Kelom Geulis products are sold online as well as in several shops. Other than making their own products, they also produce and export sandals for klompen to The Netherlands and for geta (Japanese wood sandals) to Japan.
These clogs are pretty but I have to admit that they don’t fit my style. So when Pak Ana let us choose any pair to bring home as souvenirs, I gladly chose one for my mother-in-law, which later looked very happy to receive them.
The clogs in Pak Ana’s display room is sold for about IDR100,000 per pair, but usually they’re more expensive in other stores, even online.
Now they’ve also developed Kelom Kasep, translates to Handsome Clogs. Yup, you guessed it, they’re for the guys.
It was my first time to Garut though I had heard so much about it. I had heard of how good their leather goods were, I had even eaten the dodol, which was featured in one of Anthony Bourdain’s No Reservation episodes. But I never knew that Garut also had its own batik.
We were taken to Rasya Batik, a shop full of batik cloth and clothes of various patterns and colors. Nothing really looked out of the box, like the modern batik that I’ve written about here, but a lot of them were cute. Some are stamped, some are drawn. Some of Garut’s original patterns include the lereng (hillside slope) and bilik (thatched wall), according to Bu Rosna, one of the batik artists we met at the shop. They also took us to the workshop across the street, and showed us the whole process, from drawing with canting, dyeing in barrels, to tumbledrying the cloth.
I bought one batik cloth for me, the one with the simplest pattern, and more for you guys for the giveaway.
As for the dodol, we were taken to Dodol Picnic factory, the most famous one in Indonesia. Dodol is a toffee-like sweets, made of Garut’s original sticky rice, coconut and sugar. Dodol Picnic was founded in 1958. They have not exported the products despite (or because of?) the great success within Indonesia.
I’m not a fan of dodol because it’s too sweet for my liking, but I do like their new innovation of combining dodol and brownies. I guess it’s the brownies that made it for me. Other than that, they’ve also combined dodol with fruits and chocolate, but I can’t say much since I haven’t tried them.

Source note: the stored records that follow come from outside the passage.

With HSE, we obtain for ZnCs2Po2 (No. 72) a theoretical band gap of 2.15 eV.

First-principles data

compound, space group, method, D(E) averaged from about 0.4 eV below to about 0.4 eV above EF [states/eV per atom]
Mg3PtGa3Ge2, P-62m, GAM, 0.297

Calculated properties

## Cd$_3$Zn$_5$S$_4$Te$_4$ in P3m1, antimony atom occupying a tellurium lattice site (Sb$_\text{Te}$) (site 4 of 4), site fraction 1/12
HSE06 results
remark: doubtful
cell spin magnetic moment: 0.001 Bohr magnetons
maximum site-projected spin moment: 0.000 Bohr magnetons

## LiLa$_2$AuO$_2$Se$_2$ in P-4m2, neutral selenium on the gold site (Se$_\text{Au}$), 32 atoms per supercell
PBE0-1/3 results
cell spin magnetic moment: 1 Bohr magnetons
maximum site-projected spin moment: 0.270 Bohr magnetons

## NaCl-type tin selenide, rhodium atom occupying a tin lattice site (Rh$_\text{Sn}$), site fraction 1/27
r2SCAN+rVV10 results
remark: doubtful: the moment doesn't fit the electron count, so bands are partly filled on this k-mesh
cell spin magnetic moment: 2.002 Bohr magnetons
maximum site-projected spin moment: 1.349 Bohr magnetons

## AcZn$_2$PN$_4$ in I-42m, neutral phosphorus on the zinc site (P$_\text{Zn}$), 32 atoms per supercell
r2SCAN+D4 results
cell spin magnetic moment: 1 Bohr magnetons
maximum site-projected spin moment: 0.170 Bohr magnetons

## ZrHfBa2S6 (space group Fm-3m, #225)
DFT-HSE06 results
optical permittivity ε_opt: 7.55
optical refractive index: 2.75
birefringence Δn: 0.000
reflectivity below the band gap: 0.218
electronic polarisability: 40.8 Å³ per formula unit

Are you waiting for my story on the leather goods? I wish I could say much, but our plan to visit a leather workshop had to be canceled due to weather condition that kind of messed up our schedule. But worry now, we managed to visit a leather store and I got some goods for you guys!
Saung Angklung Udjo is so famous, I didn’t think I should write about it anymore. But since we’re talking about creativity here, how could I not??
The late Mang Udjo (Mang means uncle in Sundanese) and his wife Uum Sumiati are definitely a couple of Sundanese cultural music heroes. They founded a Sundanese art studio in 1966, which later developed what is now named Saung Angklung Udjo (SAU); saung means hut, angklung is a Sundanese musical instrument made of bamboo and has to be played in a group (I guess you can call it an orchestra). SAU consisted of an amphitheatre where daily angklung performances are held along with Sundanese dances, a gift shop, and an angklung workshop.
What’s interesting about SAU is that they creatively developed their culture to become more current. Initially, the angklung was a pentatonic scale, which later they developed to a heptatonic scale, enabling them to play current modern songs up to orchestral compositions. They adopt internationally known music, such as Queen’s Bohemian Rhapsody and ABBA’s I Have A Dream, to be performed with angklung! On top of that, visitors are included in playing the songs with an angklung each, conducted by one of their lead players. So it’s not just ‘I’m so good, you watch’, you can really feel the spirit of togetherness. Plus, the Sundanese people’s sense of humor is also there and entertains everbody.
Having said of togetherness, on the contrary I also enjoyed my own time strolling the Cikapundung Street. It’s where most students in Bandung go for thrift magazine shopping. Local and imported magazines, from adventure to graphic design themes, they sell it. I don’t know how, but they often have imported magazines with cheap prices.
I was browsing for design magazines at one of the kiosks when the seller, Uji as I later found out the name, showed me some recommendations. Honestly I was underrating him, I didn’t think he would even understand what the magazines were about. “Well, I have to know what I’m selling. I don’t understand English much, but there’s Google Translate now,” he said. Truly a professional!
More about my amazement with Uji, you can check out here on our Instagram. If you’re curious about Cikapundung Street, pay a stroll on your next visit to Bandung. It’s perpendicular (wow, a Geometry term!) to Asia Afrika Street, diagonal to Alun-Alun (city square).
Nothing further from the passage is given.